But the "clever" / fun way would be to check if [mybuffer + eax - 1] is a digit, and if so use it. Otherwise check the previous byte. (Or just assume there's a newline and always check [mybuffer + eax - 2], the 2nd-last byte of what was read. (Or off the start of the buffer if the user just pressed return.)
(To efficiently check for an ASCII digit; sub al, '0' / cmp al, 9 / ja non_digit. See double condition checking in assembly / What is the idea behind ^= 32, that converts lowercase letters to upper and vice versa?)
Just for fun, here's a more compact version that always just checks the 2nd-last byte of the read() input. (It doesn't check for being a digit, and it reads outside the buffer for input lengths of 0 or 1, e.g. pressing control-D or return.) Also for read errors, e.g. redirect with strace ./oddeven <&- to close its stdin.
Note the interesting part:
; check if the low digit is even or odd
mov ecx, msg_even
mov edx, msg_odd ; these don't set flags and actually could be done after TEST
test byte [mybuf + eax - 2], 1 ; check the low bit of 2nd-last byte of the read input
cmovnz ecx, edx
;Display selected message
mov eax, 4 ; sys_write
mov ebx, 1 ; file descriptor: stdout
mov edx, msg_odd.len
int 80h ; write(1, digit&1 ? msg_odd : msg_even, msg_odd.len)
I used cmov, but a simple branch over a mov ecx, msg_odd would work. You don't need to duplicate the whole setup for the system call, just run it with the right pointer and length. (ECX and EDX values, and I padded the odd message with a space so I could use the same length for both.)
And this is a homebrewed static_assert(msg_odd.len == msg_even.len), using NASM's conditional directives (https://nasm.us/doc/nasmdoc4.html). It's not just a separate preprocessor like C has, it can use NASM numeric equ expressions.

WHAT IS NEEDED: In the assembly excerpt about checking whether a digit is even or odd, what was added to the odd message so that the same length could be used for both messages, please?

DATASET CONTENT:
Calculated properties

With HSE, we obtain for Al4Ag [No. 166] (+2% uniaxial deformation along [11-20]) a mean density of states in a window of roughly ±0.2 eV centred on EF of 0.275 states/eV per atom, a total energy per atom referenced to zero strain of 3.439 meV atom⁻¹ and an applied uniaxial stress (σ > 0 for tension) of 3.024 GPa.

Calculations on Sn4Mn4InLi3 [No. 107] with r²SCAN yield a crystal density of 5.405 g/cc, an average nearest-neighbor distance of 2.811 angstrom, an a of 6.120 angstrom, a unit-cell parameter c of 13.62 angstrom, a mean separation ⟨d⟩ between indium and its 9 closest neighbors of 3.063 angstrom and a mean separation ⟨d⟩ between lithium and its 9 closest neighbors of 3.055 angstrom.

With HSE, we obtain for Ge5S2Se2Te [No. 160] a calculated Eg^dir of 0.884 eV and a directionally averaged hole effective mass (harmonic mean) of 0.465 m0.

Calculations on PtV8 [No. 139] with GGA-PBEsol yield an elastic stiffness c33 of 297.2 GPa, an elastic stiffness c44 of 59.77 GPa, a Poisson's ratio (Hill) of 0.352, a longitudinal sound velocity vl (polycrystalline) of 6.042 km/s, a transverse acoustic velocity vT in polycrystalline form of 2.885 km/s and a Debye temperature derived from elastic moduli of 409.8 K.

With r²SCAN+D3(BJ), we obtain for Pt4S2Se5Te [No. 156] (biaxial ε∥ = +0.5%, (0001) plane) a mean atomic volume of 20.8 A^3/atom.

Calculations on OsCsF6 [No. 166] with WC yield a formation energy per atom of -2.28 eV/atom.

With GGA-PBEsol, we obtain for Ba2Se2S [No. 36] a K0 of 38 GPa.

Calculations on Rb4SeTe [No. 123] with HSE yield a calculated Eg^dir of 2.621 eV.

With GGA-PBEsol, we obtain for Pb4SeTe3 [No. 123] (biaxial ε∥ = -3%, (110) plane) (remark: doubtful: the gap is so narrow that the bands may be crossed or inverted) a calculated energy gap of 0.04 eV.

Calculations on As2O2Se [No. 139] with MS0 yield a mean density of states in a window of roughly ±0.2 eV centred on EF of 0.044 states/eV per atom.

Calculations on CuInTe2 [R3m] with GGA-PBEsol yield a lowest zone-centre optic mode frequency (negative when imaginary) of 30.85 1/cm, a lattice thermal conductivity at 300 K, averaged over x, y and z of 6.133 W/m·K, an in-plane (⊥ c) lattice thermal conductivity at 300 K of 6.855 W/m·K, a κph ∥ c at 300 K of 4.689 W/m·K and a directionally averaged lattice thermal conductivity at 300 K without isotope scattering of 6.194 W/m·K. In the lab, CuInTe2 (chalcopyrite, I-42d) shows a thermal conductivity of 4.9 W/(m K) (300 K).

Calculations on Be2ScWS3O3 [P1] with r²SCAN+D3(BJ)-ATM yield a formation energy per atom of -1.84 eV/atom.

RESULT OF THIS EXERCISE: A space.